All financial plans are to be formalized by an Operating Agreement, entered into by both UTA, the development partner, and any other interest involved in the development. Operating Agreements are to explicitly document any and all deal terms involved with a phase of development, as well as ownership percentages.
Scale and Scope:
Financial plans are to account for the cost and income generated by a single phase of development. Costs and income are to be expressed using industry-standard metrics (ie NOI, ROI, NPV, etc), and documented in an industry-standard pro forma.
Roles and Responsibilities:
- Development partners are to oversee and produce the financial plan materials.
- UTA TOD Staff is to work alongside its development partners, to accurately communicate UTA’s position and negotiate terms of the Operating Agreement.
- A third-party consultant will be employed to review market assumptions and methods used to create financial proposals.
- UTA Internal Audit Staff is to review terms and conditions proposed in operating agreements, to ensure that no conflicts exist, and to make formal recommendations to UTA Board of Trustees.
All financial proposals are to be reviewed by the UTA TOD Departments, a 3rd-Party Consultant, the UTA Internal Audit Department, Executive Committee, TOC-Subcommittee, and UTA Board of Trustees.
The end product of the Financial Plan Process is an executed Operating Agreement, as well as any supporting financial materials (ie market research, pro forma, etc) that have been reviewed by a 3rd-party consultant and the UTA Internal Audit Department.
- 1. Financial Plan Proposal: Financial plan proposals are to be completed by development partners within the timeframe defined in a project’s Master Development Agreement (MDA).

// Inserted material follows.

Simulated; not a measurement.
{"formula": "Sr2CaPN", "space_group": "P4/mmm", "property": "Seebeck coefficient against doping and temperature", "of": {"carriers": "electrons"}, "method": {"name": "Boltzmann equation at a constant relaxation time, on HSE06's bands with spin–orbit coupling, as our own script fitted them to its levels and r²SCAN's", "program": "The DFT code and BoltzTraP2 26.3.1", "known_error": "In our tests on 16 doped crystals with gaps under 1 eV in r²SCAN, it missed 66 measured coefficients by 20 μV/K in the median, and nine in ten by under 70."}, "notes": ["BoltzTraP2 interpolated the bands from 91 k-points that symmetry leaves distinct, and misses further points near the edges by about 1 meV.", "Each mass is that of one parabolic band with as many electrons and the same conductivity or Seebeck coefficient.", "The values without an axis are for grains of all orientations side by side.", "While one sign of carrier conducts, the coefficient depends on how the relaxation time changes with energy, and not on its length. The second set of values has scattering in proportion to the density of states, which in doped crystals missed measurements by more, nearly always falling short, and sometimes had the wrong sign.", "Doping only moves the Fermi level in the static crystal's bands, which is crude at 10²¹ per cm³. Phonon drag and polarons are left out, and whether the crystal can be so doped or so heated isn't calculated."], "caution": "Some of these results are doubtful; see the notes after them.", "structure": {"cell": {"a": 5.053, "c": 4.723}, "sites": [["Sr", "2e", 0, 0.5, 0.5], ["Ca", "1a", 0, 0, 0], ["P", "1c", 0.5, 0.5, 0], ["N", "1b", 0, 0, 0.5]], "relaxed_in": "r²SCAN", "starting_structure": "a calculated one from the Alexandria database"}, "values": {"net_doping_per_cm3": [1e+18, 1e+19, 1e+20, 1e+21], "seebeck_coefficient_microvolt_per_K": {"300 K": [-315, -138, -42, null], "600 K": [-411, -222, -88, null], "900 K": [-477, -286, -135, null]}, "seebeck_coefficient_with_scattering_by_density_of_states_microvolt_per_K": {"300 K": [-260, -90, -9, null], "600 K": [-347, -159, -26, null], "900 K": [-401, -209, -53, null]}, "seebeck_coefficient_by_axis_microvolt_per_K": {"a": {"300 K": [-314, -136, -39, null], "600 K": [-408, -219, -83, null], "900 K": [-472, -281, -129, null]}, "c": {"300 K": [-320, -145, -52, null], "600 K": [-426, -239, -105, null], "900 K": [-499, -310, -156, null]}}, "conductivity_over_relaxation_time_1e18_per_ohm_m_s": {"300 K": [0.11, 1.1, 7.6, null], "600 K": [0.099, 0.95, 7.2, null], "900 K": [0.086, 0.83, 6.9, null]}, "conductivity_over_relaxation_time_by_axis_1e18_per_ohm_m_s": {"a": {"300 K": [0.14, 1.3, 8.9, null], "600 K": [0.12, 1.2, 8.5, null], "900 K": [0.1, 1.0, 8.0, null]}, "c": {"300 K": [0.056, 0.54, 4.8, null], "600 K": [0.052, 0.51, 4.7, null], "900 K": [0.05, 0.49, 4.6, null]}}, "undoped_seebeck_coefficient_microvolt_per_K": {"600 K": -248, "900 K": -148}, "undoped_seebeck_coefficient_with_scattering_by_density_of_states_microvolt_per_K": {"600 K": -727, "900 K": -502}, "undoped_seebeck_coefficient_by_axis_microvolt_per_K": {"a": {"600 K": -300, "900 K": -184}, "c": {"600 K": -49, "900 K": -22}}, "undoped_conductivity_over_relaxation_time_1e18_per_ohm_m_s": {"600 K": 0.00011, "900 K": 0.0062}, "undoped_conductivity_over_relaxation_time_by_axis_1e18_per_ohm_m_s": {"a": {"600 K": 0.00013, "900 K": 0.0073}, "c": {"600 K": 6.6e-05, "900 K": 0.0041}}, "undoped_carriers_of_each_sign_per_cm3": {"600 K": 690000000000000.0, "900 K": 4.6e+16}, "fermi_level_above_the_conduction_band_bottom_eV": {"300 K": [-0.03, 0.05, 0.25, null], "600 K": [-0.12, 0.01, 0.23, null], "900 K": [-0.24, -0.05, 0.2, null]}, "conductivity_mass_in_electron_masses": {"300 K": [0.25, 0.26, 0.37, null], "600 K": [0.29, 0.3, 0.39, null], "900 K": [0.33, 0.34, 0.41, null]}, "seebeck_mass_in_electron_masses": {"300 K": [0.25, 0.25, 0.3, null], "600 K": [0.26, 0.27, 0.33, null], "900 K": [0.3, 0.3, 0.38, null]}, "highest_power_factor_over_relaxation_time_1e10_W_per_m_K2_s": {"300 K": 2.8, "600 K": 10, "900 K": 21}, "doping_at_that_power_factor_per_cm3": {"300 K": 5e+20, "600 K": 5e+20, "900 K": 5e+20}, "seebeck_coefficient_at_that_power_factor_microvolt_per_K": {"300 K": -33, "600 K": -63, "900 K": -87}, "with_a_coefficient_of_at_least_100_microvolt_per_K": {"highest_power_factor_over_relaxation_time_1e10_W_per_m_K2_s": {"300 K": 2.0, "600 K": 5.6, "900 K": 18}, "doping_at_that_power_factor_per_cm3": {"300 K": 1e+19, "600 K": 4e+19, "900 K": 3e+20}, "seebeck_coefficient_at_that_power_factor_microvolt_per_K": {"300 K": -140, "600 K": -127, "900 K": -101}}, "gap_of_these_bands_eV": 1.06}, "ground_state": {"method": "r²SCAN", "program": "dft", "energy_above_hull_meV_per_atom": 64, "magnetic_order": "none"}, "notes_on_the_results": {"notes": ["The bands are r²SCAN's, corrected by a fit to HSE06's own levels at 78 k-points. Near the edges the fit misses a point that is left out of it by about 7 meV, on average.", "The bands have a gap of 1.06 eV, against a gap of 0.66 eV in r²SCAN with spin–orbit coupling.", "Within 0.3 eV of their bottom, the conduction bands have minima at Γ (one valley). Near the valence band's top the fit misses one of HSE06's own levels by 36 meV.", "The undoped values hang on the gap, and the coefficient above all on the assumption that electrons and holes have the same relaxation time. At 600 and 900 K they hold only for a perfect crystal, since a real one's defects can outnumber so few carriers. At 600 K the coefficient can be tens of μV/K off, since the sums count no state over 18 kT from the Fermi level. At 300 K the gap is too wide for the sums to give them.", "A null Seebeck coefficient at one doping is where the Fermi level would lie over 0.5 eV beyond the gap, which wasn't calculated.", "The highest power factor is sought among the dopings of 10¹⁷ to 10²¹ per cm³ that give the coefficient the carriers' own sign, and leave the Fermi level within 0.5 eV of the gap. At 300, 600 and 900 K it is still rising at one of those limits. At 300, 600 and 900 K its coefficient is under 100 μV/K in size, so the carriers' own conduction of heat would leave a poor thermoelectric.", "The remaining notes are on the crystal's structure and ground state.", "At its size, the gap in r²SCAN is typically 20 to 40% too narrow, by our tests, and can be under half the real one."]}, "run_times": {"this_property": ["r²SCAN+SOC single point with band energies (5 atoms, 150 k-points, bands at 45 k-points): 9 s on 16 vCPUs (Intel Xeon).", "r²SCAN+SOC single point with band energies, 5 runs (5 atoms, 150 k-points): from 12 s (bands at 4 k-points) to 46 s (bands at 40 k-points) on 4 vCPUs (Intel Xeon), summing to 2.2 min.", "Gaussian-process model of a hybrid's correction to the bands, 4 runs: 1 to 2 s each on 4 vCPUs (Intel Xeon), summing to 7 s.", "HSE06+SOC single point with band energies, 3 runs (5 atoms, 54 k-points, light settings): from 15 s (bands at 18 k-points) to 60 s (bands at 28 k-points) on 16 vCPUs, summing to 96 s.", "BoltzTraP2, band interpolation and Boltzmann transport (5 atoms, 10 bands, 91 irreducible k-points): 9 s on 4 vCPUs (Intel Xeon).", "BoltzTraP2, band interpolation and search for valleys (5 atoms, 10 bands, 91 irreducible k-points): 9 s on 4 vCPUs (Intel Xeon).", "Together these used 38 vCPU-minutes."]}}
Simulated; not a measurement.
{"formula": "SrMg2Bi2", "space_group": "C2/m", "property": "relaxed structure and formation energy", "method": {"name": "r²SCAN+rVV10", "program": "dft"}, "notes": ["A learned potential took the relaxation's first steps, and DFT finished it. No distortion of lower symmetry was looked for, except any that an order of spins or orbitals brings, so the crystal may be unstable against one.", "The hull is built from a list of measured and predicted phases of these elements, in the same method. Most of those were relaxed by a learned potential and then loosely by DFT, which in a few left the potential's cell as it was.", "Without spin–orbit coupling, which lowers free atoms of Tl, Pb, Bi and Po, the cohesive energy is too high.", "The formation energy is relative to fcc Sr (ferromagnetic in r²SCAN+rVV10, unlike the real metal; the moments lower that metal by about 8 meV per Sr atom), hcp Mg and rhombohedral Bi.", "Without spin–orbit coupling, the gap in r²SCAN+rVV10 of a compound of Pb, Bi or Po can be far wider than the real one, as it is in PbTe and Bi₂Te₃.", "With spin–orbit coupling a gap in r²SCAN+rVV10 is usually too narrow, so it needn't be nearer the real one than the gap without."], "caution": "Some of these results are doubtful; see the notes after them.", "structure": {"cell": {"a": 6.994, "b": 6.152, "c": 7.582, "beta": 105.36}, "sites": [["Sr", "2a", 0, 0, 0], ["Mg", "4h", 0, 0.246, 0.5], ["Bi", "4i", 0.3297, 0, 0.7481]], "relaxed_in": "r²SCAN+rVV10", "before_relaxation": {"source": "a calculated one from the Alexandria database", "space_group": "C2/m", "cell": {"a": 7.097, "b": 6.228, "c": 7.64, "beta": 105.52}, "sites": [["Sr", "2a", 0, 0, 0], ["Mg", "4h", 0, 0.2444, 0.5], ["Bi", "4i", 0.333, 0, 0.7523]]}}, "values": {"formation_energy_eV_per_atom": -0.664, "energy_above_hull_meV_per_atom": 89, "cohesive_energy_eV_per_atom": 2.8, "band_gap_eV": 0.37, "gap_is_direct": false, "least_direct_gap_eV": 0.6, "density_g_per_cm3": 5.85, "volume_Å3_per_atom": 31.46, "magnetic_order": "none", "formation_energy_with_spin_orbit_eV_per_atom": -0.637, "band_gap_with_spin_orbit_eV": 0.0, "states_at_fermi_level_with_spin_orbit_per_eV_per_atom": 0.002, "dimensions_of_bonding": 3, "is_polar": false, "nearest_neighbours_Å": {"Mg–Bi": 2.93, "Sr–Bi": 3.36}, "neighbours": {"Sr": "6 Bi (2 at 3.36 and 4 at 3.65 Å)", "Mg": "4 Bi (2 at 2.93 and 2 at 2.97 Å) and 4 Mg (1 at 3.03, 1 at 3.12 and 2 at 3.50 Å)", "Bi": "4 Mg (2 at 2.93 and 2 at 2.97 Å) and 3 Sr (1 at 3.36 and 2 at 3.65 Å)"}, "shortest_distances_of_other_pairs_Å": {"Bi–Bi": 3.93}, "lowest_mixture_of_other_formulas": [{"formula": "Sr2Mg2Bi3", "space_group": "C2/m", "share_of_atoms": 0.7, "formation_energy_eV_per_atom": -0.816, "structure_is_from": "Alexandria"}, {"formula": "Mg3Bi2", "space_group": "P-3m1", "share_of_atoms": 0.25, "formation_energy_eV_per_atom": -0.31, "structure_is_from": "the Materials Project"}, {"formula": "Mg", "share_of_atoms": 0.05}], "energy_above_that_mixture_meV_per_atom": -15}, "notes_on_the_results": {"notes": ["The values with spin–orbit coupling rest on a further run, with no atom moved. All the others leave it out. In our tests on four compounds of Pb, formation energies lay 0.12 eV per atom below measured enthalpies on average without the coupling, and 0.03 below with it. The states at the Fermi level that it has with the coupling are averaged over about 0.1 eV, and the mesh of k-points doesn't resolve so few.", "With a gap as narrow as this crystal's, r²SCAN+rVV10 can put the wrong valley lowest, as it does in Ge.", "The crystal lies 89 meV per atom above another structure of this formula, one from the Materials Project in space group P-3m1. That structure has a formation energy of −0.753 eV per atom and 31.6 Å³ per atom, and is listed with 5 atoms in its primitive cell. On its own mesh of k-points, that structure's gap is 1.1 eV in r²SCAN+rVV10. The Materials Project or the COD lists a sample in that space group.", "No moments survive from a start with parallel spins.", "The band gap is indirect, from Γ to the zone-boundary point k = (1, 0, 0). The least direct gap lies at Γ. Here k is in the reciprocal axes of the conventional cell.", "With spin–orbit coupling any gap is at most 0.02 eV."], "on_the_method": {"known_error": "On compounds with a large volume per atom in our tests, it missed measured formation enthalpies by 0.06 eV per atom and volumes by 1.7% on average. Its competing phases and elements may have used any of our builds. Put on one zero, their energies agreed within 0.13 meV per atom in nine of ten, but about one magnetic run in fifty ended in another state."}}, "run_times": {"relaxation_and_ground_state": ["The learned potential PET-MAD, first guess at the structure, which DFT may not use (5 atoms): 10 s on 4 vCPUs (Intel Xeon).", "r²SCAN+rVV10 single point, 5 runs (5 atoms): from 8 s (72 k-points, light settings) to 16 s (252 k-points) on 4 vCPUs (Intel Xeon), summing to 59 s.", "r²SCAN+rVV10 relaxation (5 atoms, 120 k-points, 6 steps): 6 s on 16 vCPUs (AMD EPYC).", "r²SCAN+rVV10 single point with band energies (5 atoms, 147 k-points, bands at 219 k-points): 6 s on 16 vCPUs (AMD EPYC).", "r²SCAN+rVV10 single point with band energies (5 atoms, 147 k-points, bands at 10 k-points): 13 s on 4 vCPUs (Intel Xeon).", "r²SCAN+rVV10+SOC single point with band energies (5 atoms, 72 k-points, bands at 10 k-points): 11 s on 16 vCPUs (Intel Xeon).", "r²SCAN+rVV10+SOC single point with density of states (5 atoms, 128 k-points, 1,024-point k-mesh for the density of states): 57 s on 16 vCPUs (Intel Xeon).", "Together these used 27 vCPU-minutes."]}}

- 2. Review of Proposal by TOD Staff: The TOD Department is to review all financial proposals and perform a cost-benefit analysis per standards defined within Title 17B, Chapter 2a, Part 8, Section 804 of the Utah State Code.
- 3. Does Proposal meet UTA Standards?: If a financial proposal does not comply with the aforementioned standards, the TOD Department is to provide the development partner with a list of findings that may be used to refine the proposal.
- 4.1-4.2: 3rd Party & Internal Audit Review of Terms: All financial proposals are to be reviewed by a 3rd-party consultant and the UTA Internal Audit Department. 3rd-Party consultants are to primarily review assumptions made in pro forma documents. The Internal Audit Department is to review ownership interests to ensure that no conflicts of interests exist.
- 5. Does Proposal Meet UTA Standards?: If a financial proposal does not comply with the aforementioned standards, the TOD Department is to work with the 3rd-party consultant and/or the Internal Audit Department to identify any inconsistencies or conflicts, and provide the development partner with a list of findings that may be used to refine the proposal.
- 6-8. Final Reviews: After financial plans have been reviewed by a 3rd-party consultant and the Internal Audit Department, proposals will be reviewed sequentially by the Executive Committee, TOC Sub-Committee, and UTA Board of Trustees.
- 9. Execute Operating Agreement:Upon approval by the Executive Committee, UTA Staff and developer partners may finalize any negotiations necessary to finalize and execute the project Operating Agreement and prepare for construction.